● PASSAGE SHOWN
*** Begin section ***

The
Old Coot knows fake news.
By
Merlin Lessler
Fake
News! You hear that term a lot these days. It gets battered around as though it
were a new phenomenon, but to old coots like me, fake news has been around for
a long time, it just hasn’t always been called fake news. They just called it news.
How about that “fake news” George Washington quote, “I cannot tell a lie; I did
cut it with my hatchet.” Simply a myth invented by author Mason Locke Weems, an
early biographer of Washington. And that old gem of fake news, Columbus
discovering America. Somewhat of a surprise to the Chinese and Viking explorers
who sailed to our shores hundreds of years earlier, and especially to the Native
Americans who were living here for tens of thousands of years before he set
sail in 1492.
We
were brought up on, and weaned on, fake news. I guess it explains why we are so
gullible; it was so easy to believe it when a news anchor, in a suit, sitting
at a news desk, ended his broadcast with, “And that’s the way it is.” How about
that fat, whiskered guy with a sack of presents? Or that bunny, laying Easter
eggs. The tooth fairy? OK, OK, you can rationalize some of that as a kindness
to little children. I buy that, but it sure helped set us up to accept news stories
with little or no skepticism. Like, the forecasting ability of a ground hog, or
that we shouldn’t throw rice at the bride and groom because birds eat it, swell
up and blow apart. Boy, the “Church-step Sweepers Union got away with that gem
of fake news. Now, we dutifully stand by and blow soap bubbles at the happy
couple.
My
generation was so gullible, as well as our parents and teachers, that they
thought we’d survive a nuclear attack by sitting under our desks and facing
away from the window. We practiced this more than we did fire drills. Fire
drills were better; we got to go outside and line up on the school playground.

*** End section ***

● WHAT TO DO
According to the passage on fake news, which author invented the myth about George Washington and the hatchet?

● GIVEN MATERIAL

*** Begin section ***

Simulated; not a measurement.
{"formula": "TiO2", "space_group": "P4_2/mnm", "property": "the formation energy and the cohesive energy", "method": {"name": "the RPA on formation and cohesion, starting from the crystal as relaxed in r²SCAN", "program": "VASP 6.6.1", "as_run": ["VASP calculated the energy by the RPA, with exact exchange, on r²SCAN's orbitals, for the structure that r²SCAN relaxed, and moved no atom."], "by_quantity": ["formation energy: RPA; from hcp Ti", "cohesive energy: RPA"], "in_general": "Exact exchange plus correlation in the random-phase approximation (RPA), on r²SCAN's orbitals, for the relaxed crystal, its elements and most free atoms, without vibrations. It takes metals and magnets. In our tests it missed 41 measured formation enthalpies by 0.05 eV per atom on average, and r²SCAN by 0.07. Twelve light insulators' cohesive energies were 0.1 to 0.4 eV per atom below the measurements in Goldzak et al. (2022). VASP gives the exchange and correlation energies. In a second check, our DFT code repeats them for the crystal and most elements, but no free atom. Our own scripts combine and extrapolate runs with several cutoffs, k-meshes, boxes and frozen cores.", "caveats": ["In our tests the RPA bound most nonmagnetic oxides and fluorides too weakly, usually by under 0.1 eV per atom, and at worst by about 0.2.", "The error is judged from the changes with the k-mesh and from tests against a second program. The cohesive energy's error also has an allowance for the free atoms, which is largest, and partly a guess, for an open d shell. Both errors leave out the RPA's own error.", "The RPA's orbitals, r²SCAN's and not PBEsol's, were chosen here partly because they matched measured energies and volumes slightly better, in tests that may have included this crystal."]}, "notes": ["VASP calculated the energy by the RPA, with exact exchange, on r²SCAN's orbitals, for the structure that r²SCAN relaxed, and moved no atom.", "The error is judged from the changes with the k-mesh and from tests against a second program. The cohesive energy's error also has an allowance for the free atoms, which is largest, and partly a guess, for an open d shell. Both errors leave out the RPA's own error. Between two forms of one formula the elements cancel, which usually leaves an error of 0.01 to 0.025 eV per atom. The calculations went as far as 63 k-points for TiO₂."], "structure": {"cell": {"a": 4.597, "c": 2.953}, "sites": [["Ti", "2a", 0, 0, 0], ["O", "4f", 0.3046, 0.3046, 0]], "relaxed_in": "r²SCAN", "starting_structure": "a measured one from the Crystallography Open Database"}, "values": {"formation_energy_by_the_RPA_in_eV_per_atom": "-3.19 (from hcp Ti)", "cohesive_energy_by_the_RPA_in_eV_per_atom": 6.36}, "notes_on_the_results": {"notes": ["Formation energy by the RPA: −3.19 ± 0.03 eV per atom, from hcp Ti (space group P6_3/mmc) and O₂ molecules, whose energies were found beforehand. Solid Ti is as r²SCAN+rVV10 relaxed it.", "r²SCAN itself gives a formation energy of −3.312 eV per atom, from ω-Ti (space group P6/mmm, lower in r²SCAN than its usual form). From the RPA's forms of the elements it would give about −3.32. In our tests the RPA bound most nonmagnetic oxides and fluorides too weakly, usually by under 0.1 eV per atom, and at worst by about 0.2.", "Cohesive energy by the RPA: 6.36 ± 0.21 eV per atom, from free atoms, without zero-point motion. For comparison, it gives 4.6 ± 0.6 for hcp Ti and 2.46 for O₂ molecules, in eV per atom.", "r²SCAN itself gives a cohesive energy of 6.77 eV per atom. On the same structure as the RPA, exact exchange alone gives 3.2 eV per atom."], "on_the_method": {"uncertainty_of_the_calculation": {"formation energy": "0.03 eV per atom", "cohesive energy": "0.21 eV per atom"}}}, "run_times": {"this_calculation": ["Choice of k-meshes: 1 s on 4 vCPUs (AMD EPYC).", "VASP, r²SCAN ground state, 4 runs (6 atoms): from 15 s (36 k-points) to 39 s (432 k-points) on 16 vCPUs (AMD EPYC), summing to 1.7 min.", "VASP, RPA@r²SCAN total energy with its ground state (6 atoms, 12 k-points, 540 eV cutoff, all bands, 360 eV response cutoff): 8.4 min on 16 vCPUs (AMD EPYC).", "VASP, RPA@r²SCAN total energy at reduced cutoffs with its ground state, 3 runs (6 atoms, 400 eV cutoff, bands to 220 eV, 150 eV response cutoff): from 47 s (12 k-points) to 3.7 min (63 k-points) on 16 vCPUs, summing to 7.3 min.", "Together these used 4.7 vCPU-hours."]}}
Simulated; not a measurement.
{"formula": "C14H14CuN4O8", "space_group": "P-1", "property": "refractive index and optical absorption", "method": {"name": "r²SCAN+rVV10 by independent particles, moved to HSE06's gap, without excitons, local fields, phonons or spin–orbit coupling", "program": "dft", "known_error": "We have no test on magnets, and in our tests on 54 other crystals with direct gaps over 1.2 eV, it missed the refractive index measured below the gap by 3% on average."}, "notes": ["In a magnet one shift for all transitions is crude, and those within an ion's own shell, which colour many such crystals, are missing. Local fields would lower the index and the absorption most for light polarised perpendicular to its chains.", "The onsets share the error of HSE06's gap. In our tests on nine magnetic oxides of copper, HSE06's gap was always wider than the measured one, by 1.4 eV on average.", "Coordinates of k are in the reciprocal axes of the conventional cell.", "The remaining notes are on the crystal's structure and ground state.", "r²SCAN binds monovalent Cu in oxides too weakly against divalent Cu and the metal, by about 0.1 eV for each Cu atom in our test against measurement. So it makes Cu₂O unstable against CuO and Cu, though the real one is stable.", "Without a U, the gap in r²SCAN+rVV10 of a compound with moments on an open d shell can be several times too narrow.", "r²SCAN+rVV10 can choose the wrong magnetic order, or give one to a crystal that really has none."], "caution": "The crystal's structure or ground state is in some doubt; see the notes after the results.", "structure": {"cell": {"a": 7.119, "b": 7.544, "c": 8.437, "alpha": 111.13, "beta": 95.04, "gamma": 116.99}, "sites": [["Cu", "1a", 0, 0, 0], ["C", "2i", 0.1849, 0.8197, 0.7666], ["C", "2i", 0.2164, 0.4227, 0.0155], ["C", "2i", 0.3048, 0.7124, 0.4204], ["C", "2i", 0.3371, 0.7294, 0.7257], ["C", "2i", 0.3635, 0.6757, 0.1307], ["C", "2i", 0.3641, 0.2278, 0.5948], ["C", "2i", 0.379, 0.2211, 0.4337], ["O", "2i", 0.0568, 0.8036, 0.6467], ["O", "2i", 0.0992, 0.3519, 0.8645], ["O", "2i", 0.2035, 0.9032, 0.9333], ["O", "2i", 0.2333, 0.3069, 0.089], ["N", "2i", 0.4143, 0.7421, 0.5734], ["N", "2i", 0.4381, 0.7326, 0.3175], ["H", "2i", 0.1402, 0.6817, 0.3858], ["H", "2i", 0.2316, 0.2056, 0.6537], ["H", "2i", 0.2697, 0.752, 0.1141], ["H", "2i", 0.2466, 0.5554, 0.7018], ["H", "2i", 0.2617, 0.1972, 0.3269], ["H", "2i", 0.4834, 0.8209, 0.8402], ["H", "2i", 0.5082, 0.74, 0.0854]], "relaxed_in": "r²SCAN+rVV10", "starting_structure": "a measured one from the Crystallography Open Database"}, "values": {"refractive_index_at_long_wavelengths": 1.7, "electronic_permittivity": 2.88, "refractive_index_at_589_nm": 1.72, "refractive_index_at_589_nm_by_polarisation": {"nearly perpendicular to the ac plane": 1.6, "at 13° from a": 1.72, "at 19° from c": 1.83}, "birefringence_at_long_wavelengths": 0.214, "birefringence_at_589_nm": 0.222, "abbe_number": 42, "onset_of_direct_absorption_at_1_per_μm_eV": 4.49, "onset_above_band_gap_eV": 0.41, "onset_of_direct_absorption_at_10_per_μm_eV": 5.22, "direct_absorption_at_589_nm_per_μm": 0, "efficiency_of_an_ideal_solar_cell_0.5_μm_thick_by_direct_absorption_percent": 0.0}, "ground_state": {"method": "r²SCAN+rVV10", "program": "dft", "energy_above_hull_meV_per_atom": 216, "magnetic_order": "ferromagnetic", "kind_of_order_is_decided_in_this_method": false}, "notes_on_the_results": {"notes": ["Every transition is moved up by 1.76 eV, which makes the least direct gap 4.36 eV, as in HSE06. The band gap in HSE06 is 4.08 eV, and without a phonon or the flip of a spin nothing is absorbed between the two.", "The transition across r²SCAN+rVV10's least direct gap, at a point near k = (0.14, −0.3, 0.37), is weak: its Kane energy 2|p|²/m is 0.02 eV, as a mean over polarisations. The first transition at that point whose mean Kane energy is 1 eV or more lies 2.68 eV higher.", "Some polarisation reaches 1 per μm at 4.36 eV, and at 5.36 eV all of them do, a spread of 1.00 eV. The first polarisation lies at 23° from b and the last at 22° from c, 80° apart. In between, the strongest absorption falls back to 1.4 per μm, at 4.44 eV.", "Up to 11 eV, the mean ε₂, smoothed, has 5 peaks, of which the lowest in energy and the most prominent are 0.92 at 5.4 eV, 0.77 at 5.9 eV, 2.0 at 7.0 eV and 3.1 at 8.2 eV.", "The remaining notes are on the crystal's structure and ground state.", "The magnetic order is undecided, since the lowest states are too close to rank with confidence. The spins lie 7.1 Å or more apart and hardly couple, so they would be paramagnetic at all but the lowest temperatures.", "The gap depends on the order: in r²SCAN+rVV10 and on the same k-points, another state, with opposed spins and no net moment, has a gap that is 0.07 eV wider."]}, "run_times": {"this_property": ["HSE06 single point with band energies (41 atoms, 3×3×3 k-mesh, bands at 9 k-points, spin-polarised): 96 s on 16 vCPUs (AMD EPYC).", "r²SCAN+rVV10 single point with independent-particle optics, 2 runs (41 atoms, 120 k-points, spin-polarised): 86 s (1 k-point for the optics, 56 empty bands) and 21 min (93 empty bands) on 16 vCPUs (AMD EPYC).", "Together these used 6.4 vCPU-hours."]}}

*** End section ***

● REPLY TO THE TASK
Mason Locke Weems